PQs do support regular Session transactions, so at least you could have some of it as a single operation.
So: PQ with multiple consumers, key = USER_ID. A single consumer reads one (or a bunch?) of messages off the queue… then posts them into a DB. When the commit from the DB is successful, the app publishes a single (multiple?) notification messages on another topic (probably Guaranteed I’m guessing), and then ACK the messages back on the PQ. So the two Solace-related parts could be in a Session transaction, so you don’t have to have additional logic that waits for the publish ACK before ACKing the PQ message(s).
So the issue is: what happens if #1: the DB commit is successful, but then either the Solace notification publish fails (due to queue full maybe?) and therefore the Session transaction would fail… OR #2: if the consumer app crashes after the DB commit and the notification doesn’t go out / PQ messages aren’t ACKed. Right? Any other failure cases…?

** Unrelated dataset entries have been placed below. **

Simulation summary

Within DFT (r2SCAN), InAlSiO₄ (#33) is found to have a cohesion energy of 5.81 eV/atom.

Computed values

Formula & Symmetry & Case & Functional & Volume [Å³/atom] \\
\hline
Sc3GaAlN5 & R3m & -1.5% uniaxial strain along [0001] & PBEsol & 13 \\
DFT results

Formula	Space group	Functional	Remark	Energy of mixing from Mg3ZnTe4 and Mg3ZnSe4 in the Cmmm structure [meV/atom]
orthorhombic Mg6Zn2Te7Se	Imm2	PET-OMAD-S (machine-learned potential)	doubtful: the cell and its end members may not have kept one structure	5.391
orthorhombic Mg3ZnTe2Se2	Cmmm	optB88-vdW	doubtful: it includes the strain energy of another functional's geometry	33.43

r²SCAN gives tetragonal Al2CoNi [P4/mmm, No. 123] a g(E_F) of 0.25 per eV per atom.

Calculated properties

- CoCp(CO)2 adsorbed on bare α-quartz SiO2(0001), closed by siloxane bridges, non-dissociative adsorption, θ = 0.70 nm⁻²: HSE06-D3//r2SCAN+rVV10 (remark: not checked against measurements) adsorption energy, defined as E(adsorbate/surface) − E(surface) − E(free adsorbate) -0.60 eV
- aniline adsorbed on bare α-Al2O3(0001), coverage 0.73 per nm², intact: RPBE-D3//r2SCAN+rVV10 adsorption energy, defined as E(adsorbate/surface) − E(surface) − E(free adsorbate) -1.97 eV
- H2S adsorbed on OH-terminated Si(111), with one OH on each top Si atom, non-dissociative adsorption, θ = 0.87 nm⁻²: CCSD(T)-corrected RPA+rSE//r2SCAN+rVV10 (remark: not checked against measurements; an idealized termination) adsorption energy, defined as E(adsorbate/surface) − E(surface) − E(free adsorbate) -0.38 eV
- TaF5(ads) on surface-fluorinated monoclinic-phase HfO2(-111) with 18.3 F per 100 Å², non-dissociative adsorption, θ = 0.76 nm⁻²: rev-vdW-DF2//r2SCAN+rVV10 (remark: not checked against measurements; counts from the monomer, though the vapour can be largely dimers; the surface is metastable, as it has a lower form; a bond of the surface opens) adsorption energy, defined as E(adsorbate/surface) − E(surface) − E(free adsorbate) -0.99 eV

Within r2SCAN0, the point defect Bi_{Se} (4-fold site) in CaSe4Y2 in P2/m (1 out of 16) is found to have a calculated widest gap near the Fermi level of 1.592 eV, a calculated gap between filled and empty levels of 1.592 eV, a net spin moment of the cell of 1 μB and a largest spin moment on one atom of 0.434 μB.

Computed values

formula  space group  theory  avg. distance from Nb to its 16 NNs [Å]
Ta3NbV4Al4  Pmm2  DFT-r2SCAN  3.014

Computed values

Within r2SCAN, Ca3InN3 [P21/c, monoclinic] is found to have a Bader volume averaged over Ca sites of 13.4 Å3, a Bader volume averaged over In sites of 17.3 Å3 and a Bader volume averaged over N sites of 19.5 Å3.
Within r2SCAN, Ba3MgZn2 [P4/mmm, tetragonal] is found to have a Bader volume averaged over Ba sites of 33.0 Å3, a Bader volume averaged over Mg sites of 43.8 Å3 and a Bader volume averaged over Zn sites of 37.9 Å3.
Within r2SCAN+rVV10, CsCuZnTe2 [Cmme, orthorhombic] is found to have a Bader volume averaged over Cs sites of 39.1 Å3, a Bader volume averaged over Cu sites of 21.1 Å3, a Bader volume averaged over Zn sites of 16.2 Å3 and a Bader volume averaged over Te sites of 42.6 Å3.
CaPdTe [P63/mmc, hexagonal] was studied in r2SCAN, where its Bader volume averaged over Ca sites equals 14.3 Å3, its Bader volume averaged over Pd sites equals 24.7 Å3 and its Bader volume averaged over Te sites equals 33.3 Å3.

First-principles data

Q: What does DD-RSH-CAM+SOC give for NaSb₃O₄Br₂ (space group No. 38)?
A: The calculated lowest direct band-gap energy E_dir is 3.890 eV.

Experimentally, unstrained Zr3GeO8 (I-42m) has a volume of 10.91 Å³/atom (diffraction).
Q: What does DFT-PBEsol give for Zr₃GeO₈ (space group No. 121) (under uniaxial strain of -1.6% in the [001] direction)?
A: The V/N is 10.7 Å^3/atom.

Task: estimate the DFT (r2SCAN) result for Fe5CoNi (space group Cm).
Answer: near-Fermi-level density of states (DOS, window half-width ≈ 0.2 eV) 0.626 states/eV per atom, spin polarization near the Fermi level -57.43 % and highest spin moment of any atom 2.893 Bohr magnetons

Task: estimate the r2SCAN+D3(BJ) result for WSTe (space group P63mc).
Answer: V/N 21.2 Å^3/atom

Q: What does PET-OMat-S (machine-learned potential) give for Ti₃Te₄ (space group No. 148)?
A: The formation enthalpy is -0.68 eV atom⁻¹.

Task: estimate the MGGAC result for H₂VO₃ (space group No. 15) (ferromagnetic order).
Answer: highest spin moment of any atom 1.084 Bohr magnetons

Task: estimate the PET-OMat-S+D3(BJ) (machine-learned potential) result for Hg4As3P5 (space group P1).
Answer: bulk modulus 53 GPa

Q: What does vdW-DF-C09 give for Co₂NiAl (space group No. 225)?
A: The magnetic moment per atom is 0.55 Bohr magnetons per atom.

When InS (orthorhombic, Pnnm) at ambient pressure is measured, the electron mass is 0.4 m_e.
Q: What does GLLB-SC give for InS (space group No. 194) (at 2 GPa)?
A: The me* is 0.18 m₀.

Q: What does PET-OMat-S (machine-learned potential) give for CoNiCu₃ (space group No. 44) (+5.4% shear deformation between [001] and [010])?
A: The E_strained − E_unstrained is 9.947 meV per atom and the shear stress component is 5.195 GPa.

Q: What does BEEF-vdW give for Fe₃Co₂Al₃ (space group No. 160) (at 9 GPa)?
A: The magnetic moment per atom is 0.42 Bohr magnetons per atom.

Task: estimate the DFT (r2SCAN) result for La2Pt3ZnSn4 (space group P-4m2) (+3% biaxial strain in the (001) plane, other dimensions held) (remark: doubtful).
Answer: E_strained − E_unstrained 25.52 meV per atom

DFT-HSE06 run on CrLaCl2F4 in I4/mmm finished: largest spin moment on one atom = 2.573 μB
DFT-r2SCAN run on Au6PdCr in C2/m (remark: doubtful) finished: largest spin moment on one atom = 3.915 μB
DFT-PBEsol run on Pd2CeCaAs2 in Pmma finished: largest spin moment on one atom = 0.153 μB, energy relative to the P-3m1 order = 20.42 meV/atom
DFT-HSE06 run on AmOCl in P4/nmm, +2.25% uniaxial strain along [110], other dimensions held finished: largest spin moment on one atom = 5.442 μB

{"compound": "Rh_Ru in a-Ru46W28N26", "system": "mean of the per-site values", "method": "PBEsol on r2SCAN geometries", "remark": "not checked against measurements; a learned potential made the glass; only 2 sites gave a value; sites were chosen for an easy hop of the host's atom", "binding energy to a neighboring Ru vacancy (positive = attractive) [eV]": 0.12}
{"compound": "Ag on Ru's site in amorphous Ru37Ta37N26", "system": "mean over sites", "method": "PBEsol on r2SCAN geometries", "remark": "not checked against measurements; a learned potential made the glass; only 1 site gave a value; sites were chosen for an easy hop of the host's atom", "binding energy to a neighboring Ru vacancy (positive = attractive) [eV]": -0.11}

Computed values

According to r2SCAN+D3(BJ), an ultrathin sheet of TaMoS2Se2 (space group Pmc2_1) (1 ML) has a cleavage energy of 0.4 J/m2. According to r2SCAN+D3(BJ)+SOC, a sheet of ZnBi2F12 (space group P-1) (1 layer) has a cleavage energy of 0.3 J/m2. At the PET-MAD-S 1.6+D3(BJ) (machine-learned potential) level, an ultrathin sheet of diindium pentatelluride(II) (space group C2/c) (3 layers thick) shows a cleavage energy of 0.3 J/m2. At the optPBE-vdW level, an ultrathin sheet of VTe3 (space group P2_1/m) (2 layers thick) shows a cleavage energy of 0.4 J/m2. According to rVV10, an ultrathin sheet of AgSb2Te4 (space group R-3m) (1 ML) has a cleavage energy of 0.5 J/m2. At the r2SCAN+D3(BJ) level, a sheet of VCl3 (space group P-31m) (2 layers) shows a cleavage energy of 0.2 J/m2. According to r2SCAN+D3(BJ), an ultrathin sheet of 3R-tungsten disulfide (space group R3m) (1 ML) has a cleavage energy of 0.5 J/m2. At the r2SCAN+D3(BJ) level, an ultrathin sheet of hafnium disulfide (HfS2) (space group R-3m) (2 layers thick) shows a cleavage energy of 0.3 J/m2. According to rVV10, a sheet of Nb3WSe8 (space group Cm) (2 layers) has a cleavage energy of 0.5 J/m2. According to r2SCAN+D3(BJ), an ultrathin sheet of SbAt3 (space group R-3) (3 layers thick) has a cleavage energy of 0.2 J/m2. According to rVV10, an ultrathin sheet of PbCdSn2S4 (space group Pm) (1 ML) has a cleavage energy of 0.6 J/m2. At the PET-OMat-S+D3(BJ) (machine-learned potential) level, an ultrathin sheet of Zr2TiS3Se3 (space group Cm) (1 ML) shows a cleavage energy of 0.4 J/m2. According to r2SCAN+D3(BJ), an ultrathin sheet of MgV2Cl6 (space group C2/m) (1 ML) (remark: not the ground state) has a cleavage energy of 0.2 J/m2. According to HSE06+D3, a sheet of HRhS2 (space group Pmn21) (1 layer) has a cleavage energy of 0.3 J/m2. At the rVV10 level, an ultrathin sheet of Ta2NbMo2S10 (space group Cm) (1 ML) shows a cleavage energy of 0.5 J/m2. At the optB88-vdW level, an ultrathin sheet of MoSSe (space group R3m) (1 ML) shows a cleavage energy of 0.4 J/m2.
First-principles data

- NdBi2O4I (P4/mmm), O-on-I antisite (O_I): HSE06 (remark: 4f levels left out) trap level Et − Ev (+1/-1) 0.90 eV, trap depth Ec − Et (+1/-1) 1.15 eV
- gadolinium aluminum garnet (Gd3Al5O12): r2SCAN net magnetic moment μ 0.00 μB per atom
- La2Pd4InSn3(001) surface (P-4m2), Pd termination above InSn: r2SCAN work function Φ 4.32 eV
- ZnGaAlO4(110) surface (Imma), a half layer of Zn termination above 2 O: r2SCAN occupied surface-state energy referenced to the valence band top 0.58 eV, lowest empty surface level below the bottom of the conduction band 0.19 eV, mean tensile surface stress (τ11 + τ22)/2 1.2 N/m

r2SCAN+U+rVV10 predicts that CaMnBr4 (Fdd2, no. 43) has a max. AM spin splitting of 0.19 eV, an average AM spin splitting of 0.032 eV and an altermagnetic (AM) stabilisation energy ΔE = min(E_non-AM) − min(E_AM) of 2.2 meV per magnetic atom. r2SCAN+U gives MnI2 (I-42d, no. 122) a max. AM spin splitting of 0.19 eV and an altermagnetic (AM) stabilisation energy ΔE = min(E_non-AM) − min(E_AM) of 7.4 meV per magnetic atom. r2SCAN+rVV10 gives CsCrF3 (Cc, no. 9) a max. AM spin splitting of 0.14 eV, an average AM spin splitting of 0.028 eV and an altermagnetic (AM) stabilisation energy ΔE = min(E_non-AM) − min(E_AM) of 5.1 meV per magnetic atom. r2SCAN+U gives Co2O(AsO4) (C2/c, no. 15) a max. AM spin splitting of 0.32 eV, an average AM spin splitting of 0.063 eV and an altermagnetic (AM) stabilisation energy ΔE = min(E_non-AM) − min(E_AM) of 23.5 meV per magnetic atom. r2SCAN+U+rVV10 predicts that LiMnI3 (P6322, no. 182) has a max. AM spin splitting of 0.40 eV and an altermagnetic (AM) stabilisation energy ΔE = min(E_non-AM) − min(E_AM) of 4.7 meV per magnetic atom. r2SCAN+U predicts that CrSbO4 (I41md) has a max. AM spin splitting of 0.40 eV, an average AM spin splitting of 0.073 eV and an altermagnetic (AM) stabilisation energy ΔE = min(E_non-AM) − min(E_AM) of 3.2 meV per magnetic atom. r2SCAN+U gives Bi2NiFeO6 (Pc, no. 7) a max. AM spin splitting of 0.15 eV, an average AM spin splitting of 0.031 eV and an altermagnetic (AM) stabilisation energy ΔE = min(E_non-AM) − min(E_AM) of 3.0 meV per magnetic atom. r2SCAN gives K2Mn2MoN4 (P42/nnm) a max. AM spin splitting of 0.75 eV, an average AM spin splitting of 0.287 eV and an altermagnetic (AM) stabilisation energy ΔE = min(E_non-AM) − min(E_AM) of 0.4 meV per magnetic atom. r2SCAN predicts that Na2Fe2TeSe3 (C2, no. 5) has a max. AM spin splitting of 0.39 eV, an average AM spin splitting of 0.080 eV and an altermagnetic (AM) stabilisation energy ΔE = min(E_non-AM) − min(E_AM) of 64.3 meV per magnetic atom. r2SCAN+U gives MnGeO4 (I41md, no. 109) a max. AM spin splitting of 0.31 eV, an average AM spin splitting of 0.056 eV and an altermagnetic (AM) stabilisation energy ΔE = min(E_non-AM) − min(E_AM) of 1.7 meV per magnetic atom.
We ran PBEsol on the band of the Si-H stretch of SiH bonded to three Si (4 modes per cell) at the reacting site after the step Si-H* + MoO2Cl2 → Si-MoO2Cl* + HCl on Si(110):H with one H on every atop site (supercell cross-section 1.3 nm²) (remark: the product may have lower forms) and found that its average interatomic distance in the bonds that stretch is 1.506 Å.

When an In atom (bonded to 5 O; 3.65 Å from the defect) at an O vacancy holding one H (charge -1; as H on metal; the missing O was bonded to 2 In and 2 Zn; nearest metals Zn at 2.1 Å, In at 2.2 Å, In at 2.3 Å, Zn at 2.3 Å and Ga at 3.4 Å) in amorphous InGaZnO$_{4}$ with a low mass density of 5.24 g cm⁻³ is calculated with r2SCAN (remark: such values missed their lab check, which had only other elements; a learned potential made the glass; it may ionize in a larger cell; metals trap two of the electrons, and in HSE06 such forms are almost never as stable as charge +1; the sign means little, as η is near 1), the quadrupole coupling constant C_Q of ¹¹⁵In is 189 MHz and the asymmetry η$_{Q}$ of the quadrupole coupling tensor is 0.97.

LDA (VWN) predicts that VReS2Te2 in P-6m2 (+1.5% biaxial strain in the (0001) plane) has a density of states N(E) averaged over approximately E_F ± 0.2 eV of 0.550 states/eV per atom.

GGA-PBE gives CsLuS2O8 in C2/m, No. 12 (+1% biaxial strain in the (100) plane) a longest center-to-vertex distance in the Cs coordination polyhedron of 3.672 angstrom and a strain perpendicular to the (100) plane of -0.531 %.

PET-MAD-S 1.6 (machine-learned potential) gives In3PAsSb in Imm2 (+1.5% biaxial strain in the (100) plane) a strain energy E_s of 4.110 meV/atom and an average in-plane stress (tensile positive) of 1.470 GPa.

GGA-PBEsol gives Ta2O5 in Pmmn (-2.4% biaxial strain in the (001) plane) a theoretical E_g (direct) of 3.146 eV. Experiment gives unstrained Ta2O5 (Amm2) a band gap of 4.0 eV (powder, diffuse reflectance).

For #1, if the app is still up and doesn’t lose state, it could just continue to try to resend the notification messages for some period of time. At least b/c of the PQ key, we know that further messages about this USER_ID won’t be processed until this batch is sorted out, so we won’t have any “gaps” in our notification messages, just a delay. If the app decides to eventually give up, then it would have to rollback/mark cancelled somehow the previous DB update. But again, because of PQ, no other apps should be dealing with this specific USER_ID. NOTE that the " max handoff time
" on the PQ configuration is very important here… it must be at least the amount of time that the app will wait / try to deal with this message. This is because when consumer scaling up, a new consumer gets added to the PQ, the partition that this message came from could get yanked away and given to the new guy… and the original (blocking/waiting) app doesn’t know… so we don’t want the new consumer to get this message while the first app is still trying to deal with it.
For #2, if the app crashes midway through, then the partition will eventually move over to a new consumer who will receive the same messages that weren’t ACKed. The app can checked “redelivered flag” on each message to give a hint that this message might have been processed before. Obviously, the app would/should check the DB to make sure this message hadn’t already been inserted in the DB. If not: carry on as normal; if so: attempt to send the notification message and ACK the received PQ message.
So yeah… I think it could be done… just with some extra checks by the PQ consumer to make sure this message hadn’t been inserted into the DB already. Might be a bit slower, but probably faster than an XA transaction / 2PC. Hopefully the messages received off the PQ, whoever is publishing them inserts some UUID or something (application message ID?) that the PQ consumers/DB inserter apps can use to verify this message has/hasn’t been processed already.